Gary Sanders, who is responsible for managing the design and construction of the Thirty Meter Telescope, has been with the TMT Corporation since 2004. He has also been with the TMT International Observatory (TIO) since its formation in 2014, when the telescope’s global partners joined the organization.
Sanders previously worked at the Los Alamos National Laboratory from 1978 to 1994 and was Project Manager and Deputy Director of the Laser Interferometer Gravitational Wave Observatory at the California Institute of Technology from 1994 to 2004.
Sanders opened his testimony with design changes made to the planned TMT to minimize visual impacts on Maunakea.
Several design efforts were implemented to reduce the telescope’s exterior dome and overall size to lessen the visual impact of the telescope. The protective exterior dome is meant to shelter the telescope from the elements and keep the telescope steady during high winds along the mountain, Sanders explained.
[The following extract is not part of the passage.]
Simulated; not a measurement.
{"formula": "Ba2LaF8", "space_group": "I4/mmm", "property": "band gap", "method": {"name": "HSE06, without phonons or spin–orbit coupling", "program": "dft", "known_error": "In our tests HSE06 and r²SCAN disagreed on which magnets are half-metals, as on Co₂MnSi and Co₂FeSi, and we have no test of one spin's gap against measurement."}, "notes": ["HSE06 exaggerates a metal's splitting of the spins, and can make a half-metal of one that really has no such gap, or no moments.", "The calculation keeps the crystal's symmetry, so it could miss a gap that needs orbitals or charges to order, or atoms to pair.", "The remaining notes are on the crystal's structure and ground state.", "r²SCAN can give a metal moments that are too large, or that the real one lacks, and can choose the wrong order."], "caution": "The crystal's structure or ground state is in some doubt; see the notes after the results.", "values": {"band_gap_eV": 0.0, "gap_of_one_spin_eV": 9.19, "sizes_of_the_largest_moments_within_atomic_spheres_μB": {"F": 0.36}}, "structure": {"cell": {"a": 4.148, "c": 19.766}, "sites": [["Ba", "4e", 0, 0, 0.3337], ["La", "2a", 0, 0, 0], ["F", "4d", 0, 0.5, 0.25], ["F", "4e", 0, 0, 0.1555], ["F", "8g", 0, 0.5, 0.0654]], "relaxed_in": "r²SCAN", "starting_structure": "a calculated one from the Alexandria database"}, "ground_state": {"method": "r²SCAN", "program": "dft", "energy_above_hull_meV_per_atom": 54, "band_gap_eV": 0.0, "magnetic_order": "ferromagnetic"}, "notes_on_the_results": {"notes": ["It is a half-metal in HSE06: the majority spin has a gap of 9.19 eV, with the Fermi level about 1.5 eV above the gap's lower edge.", "In r²SCAN it is a half-metal too.", "The remaining notes are on the crystal's structure and ground state.", "A distortion to a lower symmetry strains the crystal by up to 2.1% and shifts atoms by up to 0.09 Å, which is averaged out in the structure that is given.", "The ground state's Fermi level lies about 0.2 eV below a gap of about 6.1 eV, with 1 hole between them for every 11 atoms. The crystal's carriers and moments are those of holes in its anions' p bands. A functional without exact exchange spreads such holes too far, and so can a hybrid on the same symmetric structure. A real crystal would probably trap them, on single anions or in bonds between two, and not be a magnetic metal."]}, "run_times": {"this_property": ["HSE06 single point with band energies (11 atoms, 100 k-points, bands at 4 k-points, spin-polarised): 38 s on 16 vCPUs (AMD EPYC)."]}}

Sanders said if the same design used for the existing Keck Observatory 10-meter telescopes was applied to TMT, the Thirty Meter Telescope would have been much taller and wider than what is currently planned (see hyperlink below to Figure 5, “Visual Impact Mitigation on page 20 of Sanders’ written testimony).
Using this same ratio, he explained the Thirty Meter Telescope would have been 60 percent larger than its current proposed design, which would have made it closer to being 256 feet tall instead of its planned 180 feet in height.
Based on those initial projections, “we thought that was a very large design so we reduced the size of the telescope, as well as the dome,” Sanders said during oral testimony. “Our goal was, and still is, to reduce the telescope footprint as much as possible.”
One part of the TMT design is to build a telescope with a shorter height and focal ratio (f/1.0) to allow the smallest dome possible, he said. This is in comparison to the Keck telescopes’ focal ratio of f/1.75.
The design was also adapted to create minimal space — only 20 inches — between the planned telescope and exterior dome. This will allow just enough space to fit a person for maintenance work while still reducing the dome size.
During his testimony, Sanders stated that there are no plans by TMT to expand the facility beyond its designated five-acre site on Maunakea.
Because of his expertise on the construction project, cross examination of Sanders by the other hearing parties is expected to continue tomorrow. Tomorrow’s blog will go over construction and maintenance mitigation efforts of the planned telescope.
Two more hearings are scheduled this week at the Grand Naniloa Hotel tomorrow and Thursday.